While public education has become a quintessential part of the American experience, that wasn’t always the case. The nation’s earliest public schools were established in the Massachusetts Bay Colony in 1647. Although they were public schools (called “common schools” at the time) these institutions taught Puritan values with curriculum that more closely resembled today’s private religious schools. Throughout the 1700s, however, schools remained scarce and most children attended “dame schools” that provided part day-care and part informal education. Generally, dames were mothers who looked after neighborhood children while going about their household duties. Children learned the alphabet, numbers, prayers and domestic responsibilities. Anything that resembled today’s widespread, formal, and free education would need a champion, as well as a funding source.
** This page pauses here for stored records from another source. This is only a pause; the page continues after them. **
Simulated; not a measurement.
{"formula": "GeAs4S8", "space_group": "F-43m", "property": "relaxed structure and formation energy", "method": {"name": "r²SCAN", "program": "dft", "known_error": "On layered and molecular crystals in our tests, it missed measured formation enthalpies by 0.09 eV per atom on average, and without dispersion forces made volumes 4% too large. Its competing phases and elements may have used any of our builds. Put on one zero, their energies agreed within 0.13 meV per atom in nine of ten, but about one magnetic run in fifty ended in another state."}, "notes": ["A learned potential took the relaxation's first steps, and DFT finished it. No distortion of lower symmetry was looked for, except any that an order of spins or orbitals brings, so the crystal may be unstable against one.", "The hull is built from a list of measured and predicted phases of these elements, in the same method. Most of those were relaxed by a learned potential and then loosely by DFT, which in a few left the potential's cell as it was.", "The cohesive energy is relative to free atoms, and not to free molecules.", "A label such as S1 counts that element's sites, in the structure's order.", "Our list of phases has no other structure of this formula, so none was compared."], "caution": "Some of these results are doubtful; see the notes after them.", "structure": {"cell": {"a": 10.576}, "sites": [["Ge", "4a", 0, 0, 0], ["As", "16e", 0.3857, 0.3857, 0.3857], ["S", "16e", 0.1213, 0.1213, 0.1213], ["S", "16e", 0.615, 0.615, 0.615]], "relaxed_in": "r²SCAN", "before_relaxation": {"source": "a calculated one from the Open Quantum Materials Database", "space_group": "F-43m", "cell": {"a": 10.608}, "sites": [["Ge", "4a", 0, 0, 0], ["As", "16e", 0.3853, 0.3853, 0.3853], ["S", "16e", 0.1223, 0.1223, 0.1223], ["S", "16e", 0.6157, 0.6157, 0.6157]]}}, "values": {"formation_energy_eV_per_atom": -0.128, "energy_above_hull_meV_per_atom": 93, "cohesive_energy_eV_per_atom": 3.13, "band_gap_eV": 1.03, "gap_is_direct": false, "least_direct_gap_eV": 1.63, "density_g_per_cm3": 3.53, "volume_Å3_per_atom": 22.75, "magnetic_order": "none", "dimensions_of_bonding": 0, "is_polar": false, "nearest_neighbours_Å": {"Ge–S": 2.22, "As–S": 2.43}, "neighbours": {"Ge": "4 S at 2.22 Å [GeS₄ tetrahedron]", "As": "6 S (3 at 2.43 and 3 at 2.80 Å)", "S1": "1 Ge at 2.22 Å and 3 As at 2.80 Å", "S2": "3 As at 2.43 Å"}, "lowest_mixture_of_other_formulas": [{"formula": "As2S3", "space_group": "P2_1/c", "share_of_atoms": 0.769, "formation_energy_eV_per_atom": -0.168, "structure_is_from": "the Materials Project"}, {"formula": "GeS2", "space_group": "P2_1/c", "share_of_atoms": 0.231, "formation_energy_eV_per_atom": -0.402, "structure_is_from": "the Materials Project"}], "energy_above_that_mixture_meV_per_atom": 93}, "notes_on_the_results": {"notes": ["In a separate calculation of its elastic constants at 0 K, a strain lowered the structure's energy, so it came out mechanically unstable. These values are for it undistorted.", "Through its 4 S, Ge shares corners with 12 As. Through its 6 S, As shares edges with 6 As, and corners with 3 Ge.", "The strongest bonds, judged by their lengths, form separate As₄S₄ and GeS₄ groups, and the shortest contact between those is As–S at 2.80 Å.", "The formation energy is relative to diamond Ge, black As (not its usual form) and orthorhombic S₈.", "No moments survive from a start with parallel spins.", "The band gap is indirect, from X to L. The least direct gap lies at L.", "In our tests on crystals of molecules, so narrow a gap in r²SCAN was typically 25 to 40% narrower than HSE06's, which may itself be too narrow."]}, "run_times": {"relaxation_and_ground_state": ["The learned potential PET-MAD, first guess at the structure, which DFT may not use (13 atoms): 10 s on 4 vCPUs (AMD EPYC).", "r²SCAN single point (13 atoms, 3×3×3 k-mesh, spin-polarised): 6 s on 4 vCPUs (AMD EPYC).", "r²SCAN relaxation, 2 runs (13 atoms): 9 s (3×3×3 k-mesh, 5 steps) and 10 s (5×5×5 k-mesh, 2 steps) on 4 vCPUs (AMD EPYC).", "r²SCAN single point with band energies, 2 runs (13 atoms, 3×3×3 k-mesh): 6 s (bands at 6 k-points) and 12 s (bands at 22 k-points) on 4 vCPUs (AMD EPYC).", "Together these used 3.5 vCPU-minutes."]}}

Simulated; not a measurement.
{"formula": "SrBi2Ta2O9", "space_group": "Cmc2_1", "property": "one free layer's structure and bands, and the energy to peel it off the crystal", "method": {"name": "r²SCAN+rVV10, with HSE06 for the gap that is marked so", "program": "dft", "known_error": "In our tests its exfoliation energies lay within the wide scatter of measurements for three crystals and 35% under the one measurement for a fourth, the gaps of 11 monolayers were on average a fifth narrower than tunnelling spectra give on a substrate (which itself narrows them), and the ionisation energies of three dichalcogenides were within 0.15 eV of the usual values on a substrate, so that with the narrow gaps their affinities came out 0.4 to 0.6 eV too large, while wide-gap BN's ionisation energy was 1.5 eV too small. Those tests were all without HSE06."}, "notes": ["The layer's other figures leave out spin–orbit coupling.", "The layer was relaxed with about 14 Å of vacuum between its images, keeping its symmetry, and wasn't tested for distortions or unstable vibrations. Its cell is converged to about 0.3% by its stress, with any steps made between relaxations in fixed cells.", "The space group and the ground state are the bulk crystal's, as are the sizes of the errors in the later notes, though their warnings about the method hold for the layer too.", "The remaining notes are on the crystal's structure and ground state.", "A crystal with this formula and space group has been made, but this one began from another, predicted structure, and needn't have the same arrangement of atoms.", "Without spin–orbit coupling, a wide gap in r²SCAN+rVV10 of an oxide of Bi is typically within about 10% of the measured edge of absorption.", "With spin–orbit coupling a gap in r²SCAN+rVV10 is usually too narrow, so it needn't be nearer the real one than the gap without."], "caution": "Some of these results are doubtful; see the notes after them.", "values": {"exfoliation_energy_meV_per_Å2": 34.4, "exfoliation_energy_meV_per_atom": 37, "exfoliation_energy_without_relaxing_the_layer_meV_per_Å2": 44.6, "layer_band_gap_eV": 2.88, "layer_gap_is_direct": true, "layer_valence_top_at": "Γ", "layer_conduction_bottom_at": "Γ", "layer_band_gap_hse06_eV": 3.85, "layer_band_gap_with_spin_orbit_eV": 2.76, "layer_ionisation_energy_eV": 5.06, "layer_electron_affinity_eV": 2.18, "layer_magnetic_order": "none", "layer_thickness_between_outermost_nuclei_Å": 12.51, "layer_strain_when_freed_percent": {"least": -0.3, "greatest": 0.5}, "layer_spacing_in_the_crystal_Å": 15.0, "shortest_contact_between_layers_Å": 2.88}, "structure": {"free_layer": {"layer_group_in_its_standard_setting": "pb2_1m", "cell": {"a": 5.498, "b": 5.557, "gamma": 90.0}, "columns": ["element", "x", "y", "height_Å"], "atoms": [["Sr", 0.1434, 0.2457, 0.0], ["Sr", 0.6434, 0.7543, 0.0], ["Bi", 0.1478, 0.7222, -5.993], ["Bi", 0.6478, 0.2778, -5.993], ["Bi", 0.1478, 0.7222, 5.993], ["Bi", 0.6478, 0.2778, 5.993], ["Ta", 0.1435, 0.7486, -2.074], ["Ta", 0.6435, 0.2514, -2.074], ["Ta", 0.1435, 0.7486, 2.074], ["Ta", 0.6435, 0.2514, 2.074], ["O", 0.2852, 0.3763, -6.254], ["O", 0.7852, 0.6237, -6.254], ["O", 0.1436, 0.7174, -3.963], ["O", 0.6436, 0.2827, -3.963], ["O", 0.3944, 0.9993, -1.954], ["O", 0.8944, 0.0006, -1.954], ["O", 0.3931, 0.4995, -1.752], ["O", 0.8931, 0.5005, -1.752], ["O", 0.1437, 0.7745, 0.0], ["O", 0.6437, 0.2255, 0.0], ["O", 0.3931, 0.4995, 1.752], ["O", 0.8931, 0.5005, 1.752], ["O", 0.3944, 0.9993, 1.954], ["O", 0.8944, 0.0006, 1.954], ["O", 0.1436, 0.7174, 3.963], ["O", 0.6436, 0.2827, 3.963], ["O", 0.2852, 0.3763, 6.254], ["O", 0.7852, 0.6237, 6.254]], "relaxed_in": "r²SCAN+rVV10"}, "bulk_crystal": {"cell": {"a": 30.001, "b": 5.529, "c": 5.512}, "sites": [["Sr", "4a", 0, 0.2452, 0], ["Bi", "8b", 0.1978, 0.2712, 0.4362], ["Ta", "8b", 0.0691, 0.2536, 0.4998], ["O", "4a", 0, 0.2088, 0.4981], ["O", "8b", 0.0556, 0.499, 0.7497], ["O", "8b", 0.0685, 0.0012, 0.2477], ["O", "8b", 0.131, 0.3241, 0.4983], ["O", "8b", 0.2154, 0.39, 0.7851]], "relaxed_in": "r²SCAN+rVV10", "starting_structure": "a calculated one from the Alexandria database"}}, "ground_state": {"method": "r²SCAN+rVV10", "program": "dft", "energy_above_hull_meV_per_atom": 120, "magnetic_order": "none"}, "notes_on_the_results": {"notes": ["Where the edges lie is less sure than the gap, since other valleys may come close.", "In HSE06, by the DFT code, at the same positions and without spin–orbit coupling, the layer's gap is 3.85 eV, direct or nearly so. The crystal's gap in HSE06 is 3.58 eV.", "In the DFT code's r²SCAN+rVV10, the layer's gap is 2.76 eV with spin–orbit coupling and 2.88 eV without.", "The shortest contact between the crystal's layers is Bi–O, which may be partly a chemical bond, unlike those in the van der Waals crystals of our tests.", "The remaining notes are on the crystal's structure and ground state.", "The crystal lies 120 meV per atom above another structure of this formula, a measured one (COD 1525918) in space group Cmc2_1 too but with its atoms arranged differently."]}, "run_times": {"this_property": ["r²SCAN+rVV10 single point, 8 runs (28 atoms): from 31 s (12 k-points, cell with vacuum) to 49 s (32 k-points) on 4 vCPUs (AMD EPYC), summing to 5.5 min.", "r²SCAN+rVV10 single point, 2 runs (28 atoms, 32 k-points): 15 to 16 s each on 16 vCPUs (AMD EPYC).", "r²SCAN+rVV10 relaxation in a fixed cell, 4 runs (28 atoms, 16 k-points, cell with vacuum): from 22 s (6 steps) to 31 s (8 steps) on 16 vCPUs (AMD EPYC), summing to 98 s.", "r²SCAN+rVV10 single point with band energies, 4 runs (28 atoms, cell with vacuum): from 22 s (20 k-points, bands at 10 k-points) to 49 s (18 k-points, bands at 41 k-points) on 16 vCPUs, summing to 2.4 min.", "HSE06 single point with band energies (28 atoms, 12 k-points, bands at 2 k-points, cell with vacuum): 48 s on 32 vCPUs (AMD EPYC).", "HSE06 single point with band energies (28 atoms, 20 k-points, bands at 2 k-points): 67 s on 16 vCPUs (AMD EPYC).", "r²SCAN+rVV10+SOC single point with band energies, 2 runs (28 atoms, 12 k-points, cell with vacuum): 47 s (with a search for the band edges over many further k-points) and 83 s (bands at 14 k-points) on 16 vCPUs (AMD EPYC).", "Together these used 2.9 vCPU-hours."]}}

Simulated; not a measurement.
{"formula": "RbK3(SO4)2", "space_group": "P-3m1", "property": "orbital make-up of the electronic states", "method": {"name": "r²SCAN, with Löwdin's projections of the states", "program": "our DFT code", "known_error": "In our tests on 61 crystals, our DFT code and VASP agreed within 0.05 eV on a centre and 1 point on a share nine times in ten, but another choice of orbitals often changes a share by 10 to 60% of itself, and typically moves a centre by 0.1 eV, or by 0.3 for an early metal's d and 0.7 for a metal's p."}, "notes": ["Our DFT code projects the states on free atoms' orbitals, made orthogonal by Löwdin's method, and our own script averages over energy, so counts and shares are approximate.", "A shell's centre is the mean energy of the middle 80% of its filled states, over all its element's atoms, and its marks are the means around their 10% and 90% points. Its count includes its share of the bonds, so a formally empty shell has one too.", "What a shell has below the lowest energy that is counted, as in the 2s bands of N, O and F, is left out, so its count can be short.", "Energies are from the valence-band top, and states are counted down to −12 eV, or −17 for Rb 4p and K 3p. A shell may have gaps between its marks, so its centre is a mean and needn't be a level. Weight in a distant band can pull a mark far out, and the centre too.", "The shares of the highest filled and the lowest empty state are means over any states that are degenerate with them. Those within 0.3 eV can differ, since a flatter band nearby can outweigh that state.", "These states are calculated without spin–orbit coupling, which would split Rb 4p.", "The remaining notes are on the crystal's structure and ground state.", "The gap in r²SCAN is typically 20 to 30% too narrow, by our tests."], "caution": "Some of these results are doubtful; see the notes after them.", "values": {"filled_shells": {"Rb 4p": {"electrons_per_atom": 6.0, "centre_eV": -8.81, "lower_mark_eV": -9.2, "upper_mark_eV": -7.3}, "K 3p": {"electrons_per_atom": 6.0, "centre_eV": -11.57, "lower_mark_eV": -11.8, "upper_mark_eV": -11.3}, "S 3p": {"electrons_per_atom": 1.2, "centre_eV": -5.62, "lower_mark_eV": -5.9, "upper_mark_eV": -4.4}, "O 2p": {"electrons_per_atom": 5.0, "centre_eV": -2.41, "lower_mark_eV": -6.2, "upper_mark_eV": -0.2}}, "shares_within_0.3_eV_of_the_valence_band_top_percent": {"O 2p": 99, "the rest": 1}, "shares_within_0.3_eV_of_the_conduction_band_bottom_percent": {"O 2p": 2, "the rest": 98}, "shares_of_the_highest_filled_state_percent": {"O 2p": 99, "the rest": 1}, "shares_of_the_lowest_empty_state_percent": {"O 2p": 1, "the rest": 99}}, "structure": {"cell": {"a": 5.783, "c": 8.406}, "sites": [["Rb", "1a", 0, 0, 0], ["K", "1b", 0, 0, 0.5], ["K", "2d", "1/3", "2/3", 0.2298], ["S", "2d", "1/3", "2/3", 0.7041], ["O", "2d", "1/3", "2/3", 0.5294], ["O", "6i", 0.1936, 0.8064, 0.765]], "relaxed_in": "r²SCAN", "starting_structure": "a calculated one, made by putting other elements into a structure from the Materials Project or the Crystallography Open Database and relaxing it with the learned potential PET-OMat"}, "ground_state": {"method": "r²SCAN", "program": "our DFT code", "energy_above_hull_meV_per_atom": 49, "magnetic_order": "none"}, "notes_on_the_results": {"notes": ["The highest energy at which Rb 4p holds most of the states is −8.85 eV, and the next band begins 0.35 eV above that. The highest energy at which K 3p holds most of the states is −11.25 eV, and the next band begins 1.75 eV above that.", "The rest of the states lies in shells that aren't named, such as most elements' outer s, or in no orbital, as between the atoms. At the conduction-band bottom it is so large that the named shells are a poor description. Most metals' empty p shells aren't projected on, so their neighbours' counts and shares take in part of that weight."]}, "run_times": {"this_property": ["Our DFT code, r²SCAN single point with density of states (14 atoms, 75 k-points, 847-point k-mesh for the density of states): 15 s on 16 vCPUs (Intel Xeon)."]}}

Congress’s 1785 law ordering a survey of America’s Northwest Territory provided that revenue. The survey method used in the Northwest Territory – and across the remaining territory of the United States – created 36-square mile townships, and within those townships, 36 individual sections that measured one square mile each. Sections 16 and 36 were reserved at the time of statehood strictly to raise revenue for each state’s public education system. The income from these land grants went toward some of the earliest state universities and funded schools for children as more and more settlers moved West.

Soon, the idea that education was key to a thriving democracy took hold and became the foundation for American public schooling. For example, Pennsylvania’s constitution required free public education in 1790 to insure that poor children could get an education. To facilitate teaching all students, New York’s Public School Society established a system in 1805 that arranged for a school master to teach older students, and for older students to then teach younger ones. Boston built the first public high school in 1820 and Massachusetts established the first State Board of Education in 1837.

An early American School House.

Of course, not everyone had access to the free universal education model. Female students were not allowed to attend school outside the home until the end of the 1700s. In fact, even into the early 1900s, girls were discouraged from attending school beyond their primary years. While girls could continue their education if their ability and financial situation allowed, it was not the norm and was not an option for all female students. African Americans did not have equal access, either. Emancipation provided some changes, and African Americans worked to bolster public education in the South during the Reconstruction Era (1865-1877). But, as with most changes that occurred during Reconstruction, the access to equal public education was short-lived. The U.S. Supreme Court’s 1896 “separate but equal” decision in Plessy v. Ferguson case legalized the establishment of racially segregated schools. Not until the U.S. Supreme Court reversed that doctrine in the 1954 Brown v. Board of Education decision was segregation in schools declared unconstitutional, although conflicts concerning integration continued for another two decades.

While segregated schools were not a contentious issue in every state, other major historical events affected education everywhere. The Great Depression was one of those which left its mark on all American schools, causing long-term changes to the American public school curriculum. Schools faced the widespread departure of young students who left to find work to help support their families during the depths of the Depression. But those young adults were often ill-prepared for work outside the classroom, and education planners soon recognized that classical studies might not be for all students. As jobs grew ever scarcer in the 1930s, the schools developed vocational programs for students not bound for university studies, in the hopes of providing America’s youth with practical skills. Additionally, the adult workforce supported mandatory school attendance to decrease competition for employment. The concept of vocational training stuck, and most students today get a combination of classical studies with the option of vocational courses.

A newly remodeled classroom in Boise, ID.

Public education continues to evolve and change with the ever-developing needs of our newest citizens. We see keyboarding taught now as early as 1st grade, while cursive (see SHRA’s post on Historical Research and the Importance of Cursive Writing) seems to be losing the battle to stay relevant. The historic idea of using public education to create good and productive democratic citizens clashes with those who question the need to recite the Pledge of Allegiance each day. Likewise, the New York Times ran an opinion piece recently that questioned the value of teaching algebra to every child, even as standardized tests that measure exactly those skills become more and more high-stakes. The debate over public education matters– its content, its cost, its methods – will never cease. Nevertheless, the American public education system has arguably had a greater impact in molding our nation and her citizenry than almost any other public institution. So as you slow down for the little backpack-toting, not-yet-voting citizens crossing the street, keep in mind the long journey public education has taken, its value to our democracy and how it continues to evolve.